What is required »
Each entry below needs to be retyped exactly as given.

* * * * * * * * *

Calculated properties

Crystal; Symmetry; System; Theory; Volume [Å³/atom]; measured
Ge3 Pb1 Si1; Imm2, orthorhombic; -; DFT-LDA; 25.1; -
Al1 Cd1 Ir1 Rh1; F-43m, cubic; -; r2SCAN meta-GGA; 14.9; -
ordered CdSe0.8Te0.2; I4/mmm, tetragonal; -; r2SCAN meta-GGA; 24.1; -
BaAsH; R3m; -; r2SCAN-L; 26.0; -
Al2 Ga1 N3; P-3m1, trigonal; at p = 4 GPa; DFT-LDA; 8.3; -
Bi1 I6 In1 Rb2; R3, rhombohedral; at p = 1 GPa; GGA-PBEsol; 43.1; -
cubic antiperovskite Ca3GeO; -; -; SevenNet-l3i5 (machine-learned potential); 21.3; volume = 21.14 Å³/atom (diffraction)
antiperovskite Ti3InC; -; -; DFT-LDA; 14.4; -
Y4Pb7Ge; Cm; -; GGA-PBEsol; 26.6; -
In1 P1 Sr1; P3m1, trigonal; -; PBEsol+D3(BJ); 26.3; -
AuBr3 (gold(III) bromide); P-1, triclinic; -; rVV10; 30.5; AuBr3 (P21/c): volume = 30.66 Å³/atom (diffraction)
Ag1 Sc1 Te2; P-421m, tetragonal; -; GGA-PBEsol; 25.4; -
BaSr2GaO; P4/mmm; -; SOGGA; 27.4; -
AlN (aluminum nitride); -; (11-20) in-plane biaxial strain of -1.6%; PET-OMAD-S (machine-learned potential); 10.2; unstrained AlN (P63mc): volume = 10.43 Å³/atom (diffraction)
orthorhombic antimony selenide; Pnma, orthorhombic; (100) in-plane biaxial strain of -3%; HSE06+D3; 27.1; unstrained Sb2Se3 (Pnma): volume = 27.09 Å³/atom (diffraction)
wurtzite indium phosphide; P63mc, hexagonal; +1.5% [1-100] uniaxial strain; GGA-PBEsol; 25.6; unstrained InP (F-43m): volume = 25.03 Å³/atom (diffraction)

* * * * * * * * *

Written reply »
Calculated properties

Crystal; Symmetry; System; Theory; Volume [Å³/atom]; measured
Ge3 Pb1 Si1; Imm2, orthorhombic; -; DFT-LDA; 25.1; -
Al1 Cd1 Ir1 Rh1; F-43m, cubic; -; r2SCAN meta-GGA; 14.9; -
ordered CdSe0.8Te0.2; I4/mmm, tetragonal; -; r2SCAN meta-GGA; 24.1; -
BaAsH; R3m; -; r2SCAN-L; 26.0; -
Al2 Ga1 N3; P-3m1, trigonal; at p = 4 GPa; DFT-LDA; 8.3; -
Bi1 I6 In1 Rb2; R3, rhombohedral; at p = 1 GPa; GGA-PBEsol; 43.1; -
cubic antiperovskite Ca3GeO; -; -; SevenNet-l3i5 (machine-learned potential); 21.3; volume = 21.14 Å³/atom (diffraction)
antiperovskite Ti3InC; -; -; DFT-LDA; 14.4; -
Y4Pb7Ge; Cm; -; GGA-PBEsol; 26.6; -
In1 P1 Sr1; P3m1, trigonal; -; PBEsol+D3(BJ); 26.3; -
AuBr3 (gold(III) bromide); P-1, triclinic; -; rVV10; 30.5; AuBr3 (P21/c): volume = 30.66 Å³/atom (diffraction)
Ag1 Sc1 Te2; P-421m, tetragonal; -; GGA-PBEsol; 25.4; -
BaSr2GaO; P4/mmm; -; SOGGA; 27.4; -
AlN (aluminum nitride); -; (11-20) in-plane biaxial strain of -1.6%; PET-OMAD-S (machine-learned potential); 10.2; unstrained AlN (P63mc): volume = 10.43 Å³/atom (diffraction)
orthorhombic antimony selenide; Pnma, orthorhombic; (100) in-plane biaxial strain of -3%; HSE06+D3; 27.1; unstrained Sb2Se3 (Pnma): volume = 27.09 Å³/atom (diffraction)
wurtzite indium phosphide; P63mc, hexagonal; +1.5% [1-100] uniaxial strain; GGA-PBEsol; 25.6; unstrained InP (F-43m): volume = 25.03 Å³/atom (diffraction)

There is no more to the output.